Huang Qi, founder of a human rights Web site, had been charged with illegally possessing state secrets, his wife Zeng Li said Monday by telephone. His detention in June 2008 came after several posts on his blog that criticized the government's response to the massive earthquake that struck Sichuan province a month earlier and killed about 90,000 people.
Huang, 46, had alleged that state-controlled media provided skewed reports on relief efforts and accused the government of obstructing the work of non-governmental organizations responding to the disaster, according to reports at the time by Paris-based monitoring group Reporters Without Borders.
"The government is using its propaganda to portray itself as a savior to little avail," the group quoted him as saying in one Web posting.
Huang had also spoken to foreign media outlets about parents' accusations that their children had been crushed in badly built schools. The government has attempted to quash such complaints, fearing the contentious issue could undermine the admiration and goodwill it earned for the massive rescue effort it led, boosted by volunteers and international aid.
But activists and parents – many of whom lost their only children in the quake – have repeatedly demanded those responsible for the shoddy construction be punished and called for an inquiry. Those seeking to press the issue have been detained, harassed and threatened by police and thugs believed to be in the employ of local officials.
Huang's sentencing Monday appeared to be one more attempt at silencing the discussion.
Officials contend the sheer force of the 7.9-magnitude quake alone caused school buildings to collapse, ignoring evidence showing that schools were often the only ones to crumble in many parts of the quake zone while nearby buildings survived.

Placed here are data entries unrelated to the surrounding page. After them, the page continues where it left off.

Task: estimate the optB88-vdW//rev-vdW-DF2 result for the conversion of adsorbed Al(CH$_{3}$)$_{2}$ClF and adsorbed TaF$_{4}$ into adsorbed Ta(CH$_{3}$)F$_{4}$ and adsorbed Al(CH$_{3}$)ClF on Al-terminated Al$_{3}$Ta(110) (remark: this method puts whole depositions too far uphill).
Answer: reaction energy E$_{rxn}$, non-interacting separate adsorbates -0.01 eV

Q: What does DFT-r2SCAN give for polar o-ZrO$_{2}$ with 3.12% of the cations replaced by Ca and 1.56% of the O sites left vacant as compensation ((111) thin film, in-plane biaxial strain -2%, one Zr$_{31}$CaO$_{63}$ quasirandom supercell, homogeneous ferroelectric switching with the path passing through the tetragonal polymorph) (remark: the same calculation in r2SCAN+rVV10 missed its lab check; real films switch at far lower fields)?
A: The E$_{c}$,int from the path's maximum slope, forward direction is 6.7 MV/cm and the intrinsic E$_{c}$ from the steepest slope of the path (backward) is 6.2 MV/cm.

Q: What does r2SCAN + harmonic transition-state theory give for a Si dangling bond (backed by one Ge, one O and one Si) near the interface of HfO$_{2}$/SiO$_{2}$ on Si$_{0.75}$Ge$_{0.25}$(001) strained to Si (0.6 Å into the Si0.75Ge0.25 from interface 1, the upper (001) face of Si0.75Ge0.25 against SiO2, total charge -1, reaction: Si-H → H in one of that atom's back bonds) (remark: one path at one site in one model; a carrier stays in the bands, so the reacting atoms have another charge; only H's modes are counted, with one too many at the saddle; no tunnelling; the same calculation in HSE06 missed its lab check)?
A: The forward H/D kinetic isotope effect at 125 °C is 1.3 and the forward H/D kinetic isotope effect at 400 °C is 1.2.

Task: estimate the binary-encounter-Bethe (BEB) theory on Hartree-Fock orbitals with an ωB97M-V threshold result for gaseous Cu(nacnac)(CO) (name: carbonyl(N,N'-dimethyl-2,4-pentanediiminato)copper) (remark: not checked against measurements; Hartree-Fock's electronic state may differ from DFT's).
Answer: electron-impact total ionization cross section (TICS) at 50 eV 23.1 Å², electron-impact total ionization cross section (TICS) at 70 eV 25.3 Å², electron-impact total ionization cross section (TICS) at 100 eV 25.5 Å², electron-impact total ionization cross section (TICS) at 200 eV 21.5 Å², electron-impact total ionization cross section (TICS) at 500 eV 13.4 Å² and electron-impact total ionization cross section (TICS) at 1000 eV 8.35 Å²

In May, just days before the one-year anniversary of the quake, China gave the first official tally of students' deaths from the temblor, saying 5,335 were killed or remained missing.
Zeng, Huang's wife, said the Wuhou district court in the western city of Chengdu gave no details about the state secrets charge, an ill-defined accusation often used by Communist leaders to clamp down on dissent and imprison activists. Because of the charge, authorities were able to bar Huang from seeing his lawyer and forbid the photocopying of court documents, rights group Amnesty International said.

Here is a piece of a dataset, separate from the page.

First-principles data

ordered Sn<sub>0.5</sub>Ge<sub>0.5</sub>Se in No. 26 was studied in TPSS (remark: doubtful: it includes the strain energy of another functional's geometry), where its relative energy vs. P21/c ordering equals -0.034 meV per atom.
Within r²SCAN-L, Nb<sub>2</sub>ScO<sub>6</sub> in No. 2 (remark: doubtful: it includes the strain energy of another functional's geometry) is found to have a relative energy vs. P21/c ordering of 7.145 meV per atom.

Zeng said the court refused to issue a written account of the sentence, leaving her at least temporarily without the necessary documentation to file an appeal.
"And we definitely plan to appeal," said Zeng, who was unable to speak with Huang after the sentencing because he was led directly from the court.
Calls to the court and Huang's lawyers rang unanswered Monday.
The sentence could give grist to critics of President Barack Obama, who faulted him for not being more outspoken on human rights during his visit to China last week. While Obama raised the topics of universal rights and Internet freedom, he largely avoided the appearance of lecturing his hosts over such issues, something Beijing has responded to in past with indignation.
In a statement, Amnesty International called for Huang's immediate release, saying he was being punished merely for helping illuminate the tribulations of families whose children died in the earthquake.
"He should never have been detained in the first place and should be released immediately," the group's Asia-Pacific director, Sam Zarifi, was quoted as saying in the statement.
Amnesty said several supporters who asked to attend the sentencing were turned away and beaten by police who ringed the courthouse. It gave no details, and their identities were not immediately known.
Huang has already served a five-year prison sentence on subversion charges linked to politically sensitive articles posted on his Web site.
Since his release in 2005, Huang has supported a wide range of causes, including aiding families of those killed in the 1989 military crackdown on pro-democracy protests in Beijing's Tiananmen Square and publicizing the complaints of farmers involved in land disputes with authorities.